In the year to 2017, there were 110,000 divorces. 3 out of 5 of them cited ‘conduct’ as the reason for the breakdown of their marriage; that is, on the current law, an accusation of adultery or unreasonable behaviour on the part of their spouse. In research by YouGov in 2015, 27% of those initiating the divorce said that they had made up the allegations. This manipulation of the truth for the sake of a legal construct does nothing to preserve the remnant of a relationship, particularly if there are children involved. Not knowing just how unreasonable ‘unreasonable behaviour’ must be, encourages petitioners to throw at it the kitchen sink! This now particularly resonates following the unhappy experience of Tini Mills in the Supreme Court this year who was unable to get her divorce from husband Hugh for want of strong enough reasons.
The Government admits that conduct arguments do not serve the public interest and can be damaging for children; parties ought to be looking forward and not backwards. The proposal is to change the law and remove the fault-based reasons for divorce and replace it with a simple (potentially joint) application process. They will retain the same ground as is currently – that the marriage has broken down irretrievably.
There is also a proposal to remove the possibility of defending/opposing the divorce. Many respondents choose to defend because they object to the reasons given for the marriage breakdown, but still acknowledge that there had been a breakdown. If one party believes the marriage is over, it generally is. In reality, only 2% of respondents last year actively pursued a defence; presumably, legal advice about the cost and prospect of success dissuaded the others.
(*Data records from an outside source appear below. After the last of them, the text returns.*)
Simulation summary

SrYCuS3 [Cmcm] by PET-OMAD-S (machine-learned potential) -> shear modulus (Hill average) 31.73 GPa, Young's modulus (Hill average) 80.63 GPa, Poisson's ratio (Hill average) 0.271, longitudinal speed of sound in a polycrystal 4.762 km/s, transverse speed of sound in a polycrystal 2.671 km/s, elastic Debye temperature 321.1 K
AlGaSSe2 [R3m] by PET-OMat-S+D3(BJ) (machine-learned potential) -> shear modulus (Hill average) 23.75 GPa, Young's modulus (Hill average) 59.92 GPa, elastic constant C11 115.9 GPa, elastic constant C12 34.81 GPa, elastic constant C13 9.05 GPa, elastic constant C33 63.92 GPa
L21 MnRh2Sb by HSE (remark: doubtful: the cell is unstable against strain in DFT) -> shear modulus (Hill average) 82.55 GPa, Young's modulus (Hill average) 214.3 GPa, elastic constant C11 264.7 GPa, elastic constant C12 132.7 GPa, elastic constant C44 95.88 GPa, Poisson's ratio (Hill average) 0.298
CoNiCuGa2 [P3m1] by PET-OMat-S (machine-learned potential) -> shear modulus (Hill average) 50.48 GPa, Young's modulus (Hill average) 134.1 GPa, elastic constant C11 208.6 GPa, elastic constant C12 106.3 GPa, elastic constant C13 73.67 GPa, elastic constant C33 247.3 GPa
Li2MgCl4 [Cmmm] by GGA-PBEsol -> shear modulus (Hill average) 16.61 GPa, Young's modulus (Hill average) 40.99 GPa, Poisson's ratio (Hill average) 0.234, longitudinal speed of sound in a polycrystal 4.624 km/s, transverse speed of sound in a polycrystal 2.724 km/s, elastic Debye temperature 336.4 K
BaCuIn3 [Pm-3m] by SevenNet-0 (machine-learned potential) -> shear modulus (Hill average) 10.02 GPa, Young's modulus (Hill average) 27.72 GPa, elastic constant C11 57.93 GPa, elastic constant C12 30.22 GPa, elastic constant C44 8.05 GPa, Poisson's ratio (Hill average) 0.383
Zr2Ir3In2 [R-3m] by PET-OMat-S (machine-learned potential) -> shear modulus (Hill average) 47.00 GPa, Young's modulus (Hill average) 126.8 GPa, elastic constant C11 226.3 GPa, elastic constant C12 107.1 GPa, elastic constant C13 98.17 GPa, elastic constant C33 203.2 GPa
ordered Cd0.8Zn0.2S0.6Se0.4 [R3m] by Stillinger-Weber (force field) -> shear modulus (Hill average) 37.93 GPa, Young's modulus (Hill average) 94.63 GPa, elastic constant C11 116.5 GPa, elastic constant C12 37.10 GPa, elastic constant C13 33.68 GPa, elastic constant C33 120.0 GPa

Alistair and Shula have now come to their senses and agreed on a way forward. It has taken a long time, involved much middle-class harrumphing and soul-searching, but now Alistair will be the Petitioner and Shula will take it on the chin. If the Government implement the proposals for reform, they will be able to petition jointly without raising behaviour (even if it really is Alistair’s fault – his gambling and debt was the final straw!).